**Your objective**. List every four-digit year that appears in the forum text on the Higgs boson and William Crookes, in order of appearance.

Anyway, here're a couple of REAL scientists discussing today's Higgs Boson seminar at CERN.

Physicists gassing
“I hate that ‘God particle’ term,” said Pauline Gagnon, a Canadian member of CERN’s ATLAS team of so-called “Higgs hunters” — an epithet they do not reject.
“The Higgs is not endowed with any religious meaning. It is ridiculous to call it that,” she told Reuters at a news conference after her colleagues revealed growing evidence, albeit not yet proof, of the particle’s existence.
http://www.firstpost.com/tech/higgs-bos ... 55838.html
I recall reading in Scientific American, years ago, how the scientists at such facilities are deeply troubled by the possibility of generating a singularity, a black hole that will swallow the earth. "Real scientist" who have nightmares about the ramifications of their work.

Such insecurities are not unusual among the wider community. A paradoxical deep seated fear of religious salvation pervades while the obligatory scientific materialism promises the certainty of oblivion after the death. A Hobson's choice brought about by a desire to cling to institutionalised thinking processes and the meritocracy offered in return for a troubled mind.

The LHC was conceived as a modern version of the Sword of Damocles and cathedral to the hope and glory of a saving materialistic grace set in an ever uncertain and ever receding utopian future.
The promise of things that never quite seem to arrive because we need extra millions to...
All very sad!
 
Monstrosa said:
Ghostisfort said:
The point is that heroes are made of people like Shockley and the true history is suppressed. If you can tell us all why this is done then you will know why I bother to write these posts.
Is it because you have a romantic belief in a Golden Age, when the noble Amateur tinkering in their shed produced ideas and inventions with nothing more than their own ingenuity and absolutely no recourse or reliance on any prior science, mathematics, engineering or physics?

I find the above and rynner's demand for evidence quite intriguing.

When I speak of new ideas I don't mean the development of existing technology, something like the digital video recorder, things inevitably destined to appear. We're looking for original ideas that changed the world forever during the Golden Age of discovery, 1800 to 1930 for the sake of argument, although some modern technology started life even earlier.

For starters:
William Crookes (1832–1919) is my first choice and his invention of the Crookes tube that led to the TV cathode ray tube and the vacuum tube (valve UK) used in early radio. It was also the forerunner of the particle accelerator and the LHC.
A particle accelerator is a device that uses electromagnetic fields to propel charged particles to high speeds and to contain them in well-defined beams. An ordinary CRT television set is a simple form of accelerator. There are two basic types: electrostatic and oscillating field accelerators.
http://en.wikipedia.org/wiki/Particle_a ... or#History
Also of note is that he was trained as a chemist and not a physicist as some biographers tend to overlook. He was an amateur, independent physicist and would be called a pseudo scientist today. He did the work that led to the Nobel prize for J.J. Thomson.

**Provided records**.
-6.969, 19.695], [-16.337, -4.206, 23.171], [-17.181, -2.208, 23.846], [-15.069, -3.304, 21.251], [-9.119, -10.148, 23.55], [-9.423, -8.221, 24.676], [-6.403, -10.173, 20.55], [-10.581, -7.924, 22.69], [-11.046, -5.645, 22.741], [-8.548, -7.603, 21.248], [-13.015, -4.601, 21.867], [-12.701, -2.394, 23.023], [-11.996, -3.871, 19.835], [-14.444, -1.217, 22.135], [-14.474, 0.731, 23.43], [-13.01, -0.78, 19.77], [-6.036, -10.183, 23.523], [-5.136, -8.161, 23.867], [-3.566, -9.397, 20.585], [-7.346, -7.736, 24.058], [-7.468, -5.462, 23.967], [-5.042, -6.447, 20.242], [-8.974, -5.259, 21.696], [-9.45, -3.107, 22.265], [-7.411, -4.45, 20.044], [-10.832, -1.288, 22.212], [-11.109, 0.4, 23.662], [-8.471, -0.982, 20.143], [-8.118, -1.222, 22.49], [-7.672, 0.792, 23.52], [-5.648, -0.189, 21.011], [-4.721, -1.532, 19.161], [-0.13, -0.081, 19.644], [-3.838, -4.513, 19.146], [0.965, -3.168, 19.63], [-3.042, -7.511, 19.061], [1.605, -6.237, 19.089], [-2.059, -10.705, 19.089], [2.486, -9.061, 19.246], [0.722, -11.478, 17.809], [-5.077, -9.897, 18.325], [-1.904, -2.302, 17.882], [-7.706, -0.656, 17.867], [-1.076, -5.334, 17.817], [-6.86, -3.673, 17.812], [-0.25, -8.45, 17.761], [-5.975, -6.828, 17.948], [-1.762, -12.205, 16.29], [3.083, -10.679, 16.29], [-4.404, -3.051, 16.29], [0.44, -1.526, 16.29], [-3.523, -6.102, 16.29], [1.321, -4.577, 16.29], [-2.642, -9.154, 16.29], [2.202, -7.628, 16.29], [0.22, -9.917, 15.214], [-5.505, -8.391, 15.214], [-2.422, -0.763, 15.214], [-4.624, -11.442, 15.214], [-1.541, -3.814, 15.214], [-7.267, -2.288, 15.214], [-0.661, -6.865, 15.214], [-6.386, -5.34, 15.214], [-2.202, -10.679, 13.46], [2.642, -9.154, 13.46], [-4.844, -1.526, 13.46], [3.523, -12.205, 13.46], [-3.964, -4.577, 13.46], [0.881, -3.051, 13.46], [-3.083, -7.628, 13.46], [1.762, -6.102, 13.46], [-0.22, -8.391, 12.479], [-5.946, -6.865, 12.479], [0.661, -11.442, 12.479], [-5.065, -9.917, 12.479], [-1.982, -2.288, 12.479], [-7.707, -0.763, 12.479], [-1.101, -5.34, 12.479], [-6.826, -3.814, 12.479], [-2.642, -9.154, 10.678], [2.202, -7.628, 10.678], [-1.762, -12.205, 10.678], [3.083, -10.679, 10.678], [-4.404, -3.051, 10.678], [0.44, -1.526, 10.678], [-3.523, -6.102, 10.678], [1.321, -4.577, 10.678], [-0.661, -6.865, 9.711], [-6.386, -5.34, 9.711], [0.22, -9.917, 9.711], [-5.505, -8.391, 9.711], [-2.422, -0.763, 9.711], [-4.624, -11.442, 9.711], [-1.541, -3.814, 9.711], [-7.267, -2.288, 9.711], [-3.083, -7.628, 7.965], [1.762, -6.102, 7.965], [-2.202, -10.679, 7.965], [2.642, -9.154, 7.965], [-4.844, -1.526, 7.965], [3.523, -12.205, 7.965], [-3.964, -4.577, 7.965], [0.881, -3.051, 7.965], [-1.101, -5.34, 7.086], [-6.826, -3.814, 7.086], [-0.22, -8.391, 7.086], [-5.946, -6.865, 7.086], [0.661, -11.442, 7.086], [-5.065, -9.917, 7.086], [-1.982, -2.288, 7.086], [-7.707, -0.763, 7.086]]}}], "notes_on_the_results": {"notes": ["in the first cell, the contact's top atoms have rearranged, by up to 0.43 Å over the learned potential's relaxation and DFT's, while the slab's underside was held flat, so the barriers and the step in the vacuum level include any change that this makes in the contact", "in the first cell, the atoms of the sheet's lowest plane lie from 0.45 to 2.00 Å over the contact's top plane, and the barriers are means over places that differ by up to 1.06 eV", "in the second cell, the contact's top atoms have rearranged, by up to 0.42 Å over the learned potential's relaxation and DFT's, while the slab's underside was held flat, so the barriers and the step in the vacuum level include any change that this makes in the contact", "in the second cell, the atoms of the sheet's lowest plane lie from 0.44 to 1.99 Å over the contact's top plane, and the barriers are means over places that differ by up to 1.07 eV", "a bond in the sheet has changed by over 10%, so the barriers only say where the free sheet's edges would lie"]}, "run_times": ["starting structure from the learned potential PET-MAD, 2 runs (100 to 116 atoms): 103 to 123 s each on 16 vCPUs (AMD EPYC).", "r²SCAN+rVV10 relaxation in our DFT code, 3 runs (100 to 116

--

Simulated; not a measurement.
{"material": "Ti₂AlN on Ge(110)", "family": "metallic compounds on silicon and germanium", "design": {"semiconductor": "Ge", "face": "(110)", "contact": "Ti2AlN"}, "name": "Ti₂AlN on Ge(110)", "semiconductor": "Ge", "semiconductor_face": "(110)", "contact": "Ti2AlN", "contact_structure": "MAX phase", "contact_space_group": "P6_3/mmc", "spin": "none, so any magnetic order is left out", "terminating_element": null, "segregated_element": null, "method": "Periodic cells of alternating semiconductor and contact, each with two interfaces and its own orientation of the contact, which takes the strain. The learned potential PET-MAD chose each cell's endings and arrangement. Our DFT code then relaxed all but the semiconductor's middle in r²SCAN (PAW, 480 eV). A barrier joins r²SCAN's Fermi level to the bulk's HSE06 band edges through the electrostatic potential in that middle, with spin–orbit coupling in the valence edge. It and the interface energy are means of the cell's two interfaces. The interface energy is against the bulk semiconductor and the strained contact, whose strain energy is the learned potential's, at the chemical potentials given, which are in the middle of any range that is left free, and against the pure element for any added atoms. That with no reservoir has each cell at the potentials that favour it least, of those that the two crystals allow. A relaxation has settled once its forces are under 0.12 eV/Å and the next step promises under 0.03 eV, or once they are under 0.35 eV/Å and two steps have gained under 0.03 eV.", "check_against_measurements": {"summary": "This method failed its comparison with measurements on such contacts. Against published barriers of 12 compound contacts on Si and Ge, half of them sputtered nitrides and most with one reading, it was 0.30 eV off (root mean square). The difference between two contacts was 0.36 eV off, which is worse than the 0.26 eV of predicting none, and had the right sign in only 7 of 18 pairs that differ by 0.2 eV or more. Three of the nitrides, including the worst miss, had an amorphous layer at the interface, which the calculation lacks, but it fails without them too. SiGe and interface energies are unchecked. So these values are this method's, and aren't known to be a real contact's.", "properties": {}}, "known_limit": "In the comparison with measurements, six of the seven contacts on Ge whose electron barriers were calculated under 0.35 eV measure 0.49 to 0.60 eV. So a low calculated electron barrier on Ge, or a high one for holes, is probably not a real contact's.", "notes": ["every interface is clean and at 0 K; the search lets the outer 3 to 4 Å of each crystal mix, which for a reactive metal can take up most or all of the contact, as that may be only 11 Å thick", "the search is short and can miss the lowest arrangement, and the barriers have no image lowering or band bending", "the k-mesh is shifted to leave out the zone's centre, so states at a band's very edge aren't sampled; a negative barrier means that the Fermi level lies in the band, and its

**Response**. The years are 1800, 1930, 1832 and 1919.